F6: This transaction is part of a related series of transactions undertaken on November 24, 2020 and conducted in compliance with the Issuer's lock-up terms. The Reporting Person exercised vested Class B Common Stock options, converted the resulting shares of Class B Common Stock to Class A Common Stock, and immediately sold the shares of Class A Common Stock in the open market.

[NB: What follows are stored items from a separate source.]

{"compound": "NiVTe", "space_group": "P-3m1, no. 164", "method": "ML-r2SCAN+rVV10", "spin polarization ratio at the Fermi level [%]": 23}
{"compound": "Hf4Mn3Co", "space_group": "P2/m, no. 10", "method": "ML-DFT (r2SCAN)", "spin polarization ratio at the Fermi level [%]": -17}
compound  space group  system  functional  remark  (-/0) level relative to the valence band maximum [eV]
InVO4  P2/c, monoclinic  vanadium-site Zr (Zr_{V})  ML-HSE06  further charges may be stable  0.71
C9H9NO2S  P-1  F on O's site  ML-r2SCAN with HSE06 band edges  further charges may be stable  3.38
Mg2(BO3)F  Pnma  Be on B's site  ML-r2SCAN with HSE06 band edges  further charges may be stable  1.86
YTlCd14Te7S9  P-1, triclinic  Te antisite on the Cd site (Te_{Cd})  ML-HSE06  further charges may be stable  1.17
CuZn2AlSe4  I-42m, tetragonal  Zn-site Li (Li_{Zn})  ML-HSE06  further charges may be stable  0.13
MgHgSn2As4  I-4, tetragonal  As-site Si (Si_{As})  ML-r2SCAN+rVV10 with HSE06 band edges  further charges may be stable  0.06
MgHgSi2P4  I-4  Co on Mg's site  ML-HSE06  further charges may be stable  1.65
MgSiO2(TeO3)  Pbcn, orthorhombic  Mg vacancy (V_{Mg})  ML-HSE06  further charges may be stable  0.90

F7: These shares are held of record by Shyam Sankar, Trustee of The Shyam Sankar 2020 Annuity Trust u/a/d 7/14/2020 (the "Annuity Trust"). These shares were not subject to a particular transaction during the dates covered by this Form 4 and are listed here to disclose the Reporting Person's holdings as required by Securities and Exchange Commission rules. The Reporting Person disclaims beneficial ownership of the shares held by the Annuity Trust, except to the extent of his pecuniary interest therein.

F8: These shares are held of record by Shyam Sankar, Co-Trustee of the Sankar Irrevocable Remainder Trust u/a/d 4/20/2020 (the "Remainder Trust"). These shares were not subject to a particular transaction during the dates covered by this Form 4 and are listed here to disclose the Reporting Person's holdings as required by Securities and Exchange Commission rules.The Reporting Person disclaims beneficial ownership of the shares held by the Remainder Trust, except to the extent of his pecuniary interest therein.

F9: The options exercised in this transaction were fully vested and exercisable as of the transaction date.

F10: The Class B Common Stock is convertible into the Issuer's Class A Common Stock on a 1-for-1 basis and has no expiration date.